Discussions that mention mescaline

Addiction & Recovery board


Hi,
I just celebrated 3 years clean on the 20th.
I used for 27 years. I did needles every now and then when I was in high school but never to myself. I loved everything that was easy to get my hands on. I grew up in the "hippie" era. LSD, 'shrooms, psilocybin and mescaline. I "progressed" to coke and alcohol and finally my last days I came crawling to a treatment center on benzos, vicoden, a/d and alcohol. I couldn't get out of bed without a whole handful od pills and a six-pack. I thought if I just took my pills it would take the "edge" off trying to quit the alcohol. I started using when I was 14 and I was 41 when I came here. I was born in Austin, Texas. Used here and got clean here. I didn't stay here the whole time though. I tried geographic changes, marriage, divorce, women and now that I am clean, I know I was just running from myself. I had no friends, I was all alone. Even I couldn't stand to be around me. I found NA through the treatment center where I detoxed (it took 10 days to detox)and then went on to Level II. That was the 28 day inpatient treatment. It sure did help me stay away from all the influence for a short period and helped me decide what I wanted. When I got out I started going to meetings, I got a sponsor, I work the steps. I am finishing up my first round of them. I am trying to complete the 12th and then I will go back to the first one. I sponsor 4 women and my partner is in recovery. There isn't enough room on this board to talk about the progression I have gone through by staying clean. I have passing thoughts sometimes of using, but they are just that, "passing" On a hot day, who wouldn't like a cold icy brew. Well I wouldn't stop at just one for me. It would probably take me no time at all to start calling some doctors and scam the pills and so on, and so on...

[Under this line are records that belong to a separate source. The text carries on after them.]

Surrogate-model predictions

Compound	Symmetry	Case	Functional	Migration barrier [eV]
CaF2	Fm-3m, #225	vacancy-mediated S diffusion on the F sublattice, fluorite-type, charge state +2	surrogate DFT-HSE06	1.76
LiTaO3	R3c, #161	diffusion of interstitial Co, rhombohedral, charge state +1	estimated DFT-r2SCAN	1.43
Al2O3	R-3c, #167	diffusion of interstitial W, corundum, charge state +6	surrogate DFT-r2SCAN	4.76
InP	-	diffusion of interstitial C, charge state +4	surrogate DFT-r2SCAN	1.68
SiC	P6_3mc, #186	vacancy-mediated Li diffusion on the Si sublattice, 4H, charge state -1	ML-predicted DFT-HSE06	4.36
Sc2O3	Ia-3, #206	diffusion of interstitial Pd, bixbyite, charge state 0	ML-estimated DFT-r2SCAN	0.87
In2O3	Ia-3, #206	vacancy-mediated Fe diffusion on the In sublattice, bixbyite, charge state +2	ML-estimated DFT-r2SCAN	2.69
AlAs	-	vacancy-mediated La diffusion on the Al sublattice, charge state -3	ML-estimated DFT-r2SCAN	2.34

Surrogate-model predictions

cubic InTe(100) on top of tetragonal NbIr(101)
functional: surrogate r²SCAN+rVV10
ideal work of separation (W$_{sep}$): 1.88 J/m2

tetragonal CuAu(110) on top of cubic Cr(100)
functional: surrogate r²SCAN+rVV10
ideal work of separation (W$_{sep}$): 2.99 J/m2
Surrogate-model predictions

Compound, Method, Remark, Work of separation [J/m²]
P63/mmc Ho(10-10) on Im-3m W(111), estimated r²SCAN+rVV10, -, 3.96
Pm-3m FeCo(110) on P63/mmc MgMoN2(10-12), estimated r²SCAN+rVV10, this method failed a lab check: work of separation, 3.17
R-3m PtCoO2(0001) on I-42m Cu2CdGeTe4(110), estimated r²SCAN+rVV10, this method failed a lab check: work of separation, 3.23
LiCl(100) [Fm-3m]/CuCrO2(11-20) [R-3m], estimated r²SCAN+rVV10, -, 0.7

Source of all values: a machine-learned model estimating the named method's output, not calculations or measurements. Some random noise has been added.

In the case of the CaGe/Si (100) heterointerface hosting the Sn-on-Si substitution (remark: an idealized interface), the dopant segregation energy (best interface site relative to the semiconductor interior, negative if the interface is preferred) from surrogate r2SCAN meta-GGA is -0.9 eV.
The short answer is that the surrogate r2SCAN meta-GGA film-substrate work of separation (including relaxation, with the impurity remaining on the surface where it is more stable) for the Pb (001)/FeSi-structured RhSi (110) interface after the addition of 1.2e15 H atoms per square centimetre (remark: not checked against measurements) is 0.3 J/m².
Density functional theory with surrogate HSE06 hybrid DFT puts the binding energy Eb for neutral defects (energy cost of separating the pair) for S on Si's site next to interstitial Sc in zinc-blende SiGe (F-43m, an ordered alloy) at 2.0 eV.
Going by surrogate r2SCAN meta-GGA, the solute segregation energy (energy with the dopant at its preferred interface site less that with it in the semiconductor) for Ge at a site normally held by Si at the junction of YIn and Si (111) (remark: an idealized interface) should be about -0.5 eV.
For the E$_{bind}$ (neutral defects, energy released on pairing) for a vacancy of O next to Ni on Be's site in wurtzite BeO (P63mc), the surrogate HSE06 hybrid DFT value is 2.7 eV.
At the surrogate r2SCAN+rVV10 level, the relaxed work of separation for an overlayer of Cu (111) on zircon-structured HfSiO4 (100) with 2.6 Mn atoms per square nanometre at the buried interface (remark: this method failed a lab check: a work of adhesion's change between two substrates) is 1.01 J/m².
The value we adopt for the surrogate HSE06 hybrid DFT binding energy (neutral pair from neutral constituents, positive means attraction) of scandium in an interstitial position next to a carbon atom occupying a nitrogen lattice site (Scᵢ–C_{N}) in zinc-blende boron nitride is 4.8 eV.
In the case of Si containing an extra H atom between lattice sites attached to a vacancy decorated with three Ga on adjacent substitutional sites, the trapping energy (energy released when the neutral cluster binds one more neutral interstitial) from surrogate HSE06 hybrid DFT is 2.54 eV.
Note that the surrogate HSE06 hybrid DFT pairing energy (energy cost of separating the pair) for neutral defects for S on Ge's site next to interstitial Cr in diamond-cubic Ge (Fd-3m) is about 1.77 eV.
Surrogate HSE06 hybrid DFT binding energy (positive if they attract) (between neutral defects) for a Si–Sn defect pair (Si<sub>O</sub>–Sn<sub>Cu</sub>) in Cu<sub>2</sub>O (Pn-3m): about 1.16 eV.
The entry for Nb_Ga-Cl_i in zincblende gallium antimonide (F-43m, cubic) records the surrogate HSE06 hybrid DFT association energy for neutral pair from neutral constituents (isolated defects minus complex) as 1.77 eV.
The surrogate r2SCAN meta-GGA number for the relaxed work of adhesion of Cr (110) on fluorite-structured CaF2 (111) with H impurities at 9.8e14 cm⁻² between them (remark: not checked against measurements) is 0.1 J/m².
Estimated binding energy E_b (energy cost of separating the pair) for neutral pair from neutral constituents for the Oᵢ-Ca_Ge complex in zinc-blende Si₀.₅Ge₀.₅ (long-range-ordered alloy) (surrogate HSE06 hybrid DFT): 1.90 eV.
Going by surrogate r2SCAN meta-GGA, the relaxed work of separation for Sc (0001) on sinoite-structured Si2N2O (110) with P at an areal density of 10.9 nm^-2 between them (remark: not checked against measurements) should be about 1.28 J/m².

Don't get me wrong, when I speak about it, it sounds easy, but I was terrified. I had always driven my car under the influence of something, so when I walked out of the treatment center I was terrified that I would wreck or not know how to drive without something in my body. It is such a miracle today. I woudn't trade this life for anything in the world. It feels so good not to have to wake up and start the process of finding ways and means to get money and so on. I also lived in blackouts so I don't remember a lot of what I did. Now I remember everything.
I have the same job I got three years ago, same VCR, same TV, same partner, and my bills get paid.
Hope this helps. I don't like to talk too much about the using part, but I do go to prisons and treatment facilities and carry the message of hope to the still suffering addict.